The self.predicate should eventually approximate predicate_vec, and the same for self.true and self.false. If it learns these expected values, it should have the lowest loss. Here's the data:

predicate_vec = torch.randn(VEC_SIZE)
true_vec      = torch.randn(VEC_SIZE)
false_vec     = torch.randn(VEC_SIZE)

dataset = (
    # positives
    [(predicate_vec, true_vec) for _ in range(N_DATASET_POS)] +
    # negatives
    [(torch.randn(VEC_SIZE), false_vec) for _ in range(N_DATASET_POS)]
)

dataset_loader = torch.utils.data.DataLoader(dataset,
                                             batch_size=BATCH_SIZE,
                                             shuffle=True)

When this runs, the output looks something like this, where the loss does decrease some, but accuracy at the task doesn't improve at all.

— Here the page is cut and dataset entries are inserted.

Relaxed structures: R-3m HgIn(01-12) on Fm-3m CoSi2(111)

4 cells of HgIn(01-12) on 6 of CoSi2(111), with [2-1-10] along [10-1]; the film is strained by +2.3% and +1.2% in the plane and −1.7% along its normal. The learned potential PET-MAD placed the film on the substrate, for up to three pairs of terminations. DFT then relaxed up to 6 Å on each side of the interface, with the rest of the substrate held and the rest of the film rigid, and the same atoms of each slab alone.

The interface (24 Co, 20 Hg, 20 In and 48 Si atoms), relaxed in r2SCAN+rVV10:
112
Lattice="3.7533 0 0 0 19.5026 0 0 0 38.4" pbc="T T F"
Si 3.748 2.168 7.053
Si 1.871 5.418 7.053
Si 3.748 8.669 7.053
Si 1.871 11.919 7.053
Si 3.748 15.17 7.053
Si 1.871 18.42 7.053
Co 3.749 -0.002 7.67
Co 1.873 3.248 7.67
Co 3.749 6.499 7.67
Co 1.873 9.749 7.67
Co 3.749 13 7.67
Co 1.873 16.25 7.67
Si 1.873 1.083 8.447
Si 3.749 4.333 8.447
Si 1.873 7.584 8.447
Si 3.749 10.834 8.447
Si 1.873 14.085 8.447
Si 3.749 17.335 8.447
Si 3.75 0.002 9.971
Si 1.874 3.252 9.971
Si 3.75 6.502 9.971
Si 1.874 9.753 9.971
Si 3.75 13.003 9.971
Si 1.874 16.254 9.971
Co 1.87 1.084 10.743
Co 3.747 4.334 10.743
Co 1.87 7.585 10.743
Co 3.747 10.835 10.743
Co 1.87 14.085 10.743
Co 3.747 17.336 10.743
Si 3.75 2.168 11.51
Si 1.873 5.418 11.51
Si 3.75 8.669 11.51
Si 1.873 11.919 11.51
Si 3.75 15.17 11.51
Si 1.873 18.42 11.51
Si 1.875 1.108 13.045
Si 1.871 7.616 13.045
Si 3.747 10.859 13.045
Si 3.751 17.367 13.046
Si 3.748 4.37 13.051
Si 1.874 14.121 13.051
Co 3.752 2.196 13.802
Co 1.87 5.455 13.815
Co 3.746 8.694 13.813
Co 1.869 11.947 13.802
Co 3.751 15.207 13.815
Co 1.875 18.446 13.814
Si 1.875 3.28 14.549
Si 3.746 13.032 14.549
Si 3.753 0.026 14.561
Si 3.747 6.533 14.579
Si 1.868 9.777 14.56
Si 1.874 16.284 14.579
Si 0.003 2.189 16.057
Si 1.869 5.462 16.082
Si 3.741 8.699 16.077
Si 1.864 11.941 16.056
Si 3.751 15.214 16.081
Si 1.879 18.453 16.079
Co 0.003 0.027 16.898
Co 1.88 3.286 16.855
Co 3.743 6.539 16.934
Co 1.864 9.777 16.896
Co 3.74 13.037 16.855
Co 1.878 16.291 16.932
Si 1.881 1.113 17.472
Si 0.002 4.345 17.453
Si 1.865 7.631 17.498
Si 3.738 10.864 17.466
Si 1.865 14.096 17.453
Si 0.002 17.383 17.498
Hg 1.954 3.061 19.532
In 3.682 6.379 19.526
Hg 3.662 12.777 19.535
In 1.935 16.131 19.52
In 0.016 0.481 19.583
In 1.849 10.218 19.576
Hg 1.761 7.87 21.186
Hg 0.099 17.613 21.177
In 0.286 4.138 21.539
In 1.56 13.904 21.525
Hg 3.086 1.706 22.704
Hg 2.572 11.497 22.7
Hg 2.155 5.655 23.239
In 3.617 8.845 23.182
In 1.99 18.569 23.174
Hg 3.439 15.384 23.25
In 2.834 2.216 25.733
Hg 0.957 4.654 25.733
In 2.834 7.092 25.733
Hg 0.957 9.53 25.733
In 2.834 11.967 25.733
Hg 0.957 14.405 25.733
In 2.834 16.843 25.733
Hg 0.957 19.281 25.733
In 0.953 1.064 28.411
In 0.953 5.94 28.411
In 0.953 10.816 28.411
In 0.953 15.691 28.411
Hg 2.821 3.47 28.479
Hg 2.821 8.346 28.479
Hg 2.821 13.222 28.479
Hg 2.821 18.098 28.479
In 2.798 0.205 31.07
In 2.798 5.081 31.07
In 2.798 9.956 31.07
In 2.798 14.832 31.07
Hg 0.92 2.646 31.37
Hg 0.92 7.522 31.37
Hg 0.92 12.397 31.37
Hg 0.92 17.273 31.37

The strained slab of R-3m HgIn(01-12) alone (20 Hg and 20 In atoms), relaxed in r2SCAN+rVV10:
40
Lattice="3.7533 0 0 0 19.5026 0 0 0 25.6" pbc="T T F"
Hg 0.857 1.784 7.229
Hg 0.854 6.663 7.235
Hg 0.846 11.541 7.226
Hg 0.846 16.414 7.219
In 2.739 4.252 7.456
In 2.728 9.131 7.455
In 2.722 14.005 7.454
In 2.732 18.876 7.459
Hg 2.889 0.988 10.086
In 1.005 3.413 10.12
Hg 2.882 5.864 10.086
In 0.993 8.29 10.12
Hg 2.876 10.742 10.084
In 0.992 13.165 10.119
Hg 2.882 15.615 10.083
In 1.003 18.036 10.12
In 2.833 2.174 12.828
Hg 0.957 4.612 12.828
In 2.833 7.05 12.828
Hg 0.957 9.488 12.828
In 2.833 11.926 12.828
Hg 0.957 14.364 12.828
In 2.833 16.801 12.828
Hg 0.957 19.239 12.828
In 0.952 1.022 15.506
In 0.952 5.898 15.506
In 0.952 10.774 15.506
In 0.952 15.649 15.506
Hg 2.82 3.429 15.574
Hg 2.82 8.304 15.574
Hg 2.82 13.18 15.574
Hg 2.82 18.056 15.574
In 2.798 0.163 18.165
In 2.798 5.039 18.165
In 2.798 9.914 18.165
In 2.798 14.79 18.165
Hg 0.919 2.604 18.465
Hg 0.919 7.48 18.465
Hg 0.919 12.355 18.465
Hg 0.919 17.231 18.465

Epoch 260, Training Loss: 0.005365743
Epoch 270, Training Loss: 0.005237889
Epoch 280, Training Loss: 0.005211671
Epoch 290, Training Loss: 0.005140129
Epoch 300, Training Loss: 0.005135684
SIMILARITY OF LEARNED VECS: p=-0.352 t=-0.244 f=0.266

If I "cheat" and set the model's internal params to the known-good values, the loss plummets, and the params are robust to the training procedure. Notice, the cos-sim of predicate, true, and false are all around 1.0 as expected:

Epoch 570, Training Loss: 0.003478402
Epoch 580, Training Loss: 0.003488328
Epoch 590, Training Loss: 0.003480982
Epoch 600, Training Loss: 0.003456787
SIMILARITY OF LEARNED VECS: p=0.990 t=0.994 f=0.992

Runnable version:

import torch
import torch.nn as nn
import torch.nn.functional as F
from sklearn.metrics import f1_score
from torch import einsum
import pdb
import torch
import numpy as np
import random
import string
from datasets import Dataset
torch.set_printoptions(precision=3)

SEED = 42
torch.manual_seed(SEED)
np.random.seed(SEED)
random.seed(SEED)

DEVICE = 'cuda'

##########
# Params

NUM_EPOCHS = 1000
BATCH_SIZE = 10
GRAD_CLIP = 10.0

LR = 1e-2
WD = 0

N_DATASET_POS = 100
N_DATASET_NEG = 100
VEC_SIZE = 128


##########
# Data

# We'll try and find these same vectors being learned within the network.
predicate_vec = torch.randn(VEC_SIZE)
true_vec = torch.randn(VEC_SIZE)
false_vec = torch.randn(VEC_SIZE)

dataset = (
    # positives
    [(predicate_vec, true_vec) for _ in range(N_DATASET_POS)] +
    # negatives
    [(torch.randn(VEC_SIZE), false_vec) for _ in range(N_DATASET_POS)]
)

dataset_loader = torch.utils.data.DataLoader(dataset,
                                             batch_size=BATCH_SIZE,
                                             shuffle=True)

##########
# Model


class Sim(nn.Module):
    def __init__(self, ):
        super(Sim, self).__init__()
        self.predicate = nn.Parameter(torch.randn(VEC_SIZE) * 1e-2)
        self.true = nn.Parameter(torch.randn(VEC_SIZE) * 1e-2)
        self.false = nn.Parameter(torch.randn(VEC_SIZE) * 1e-2)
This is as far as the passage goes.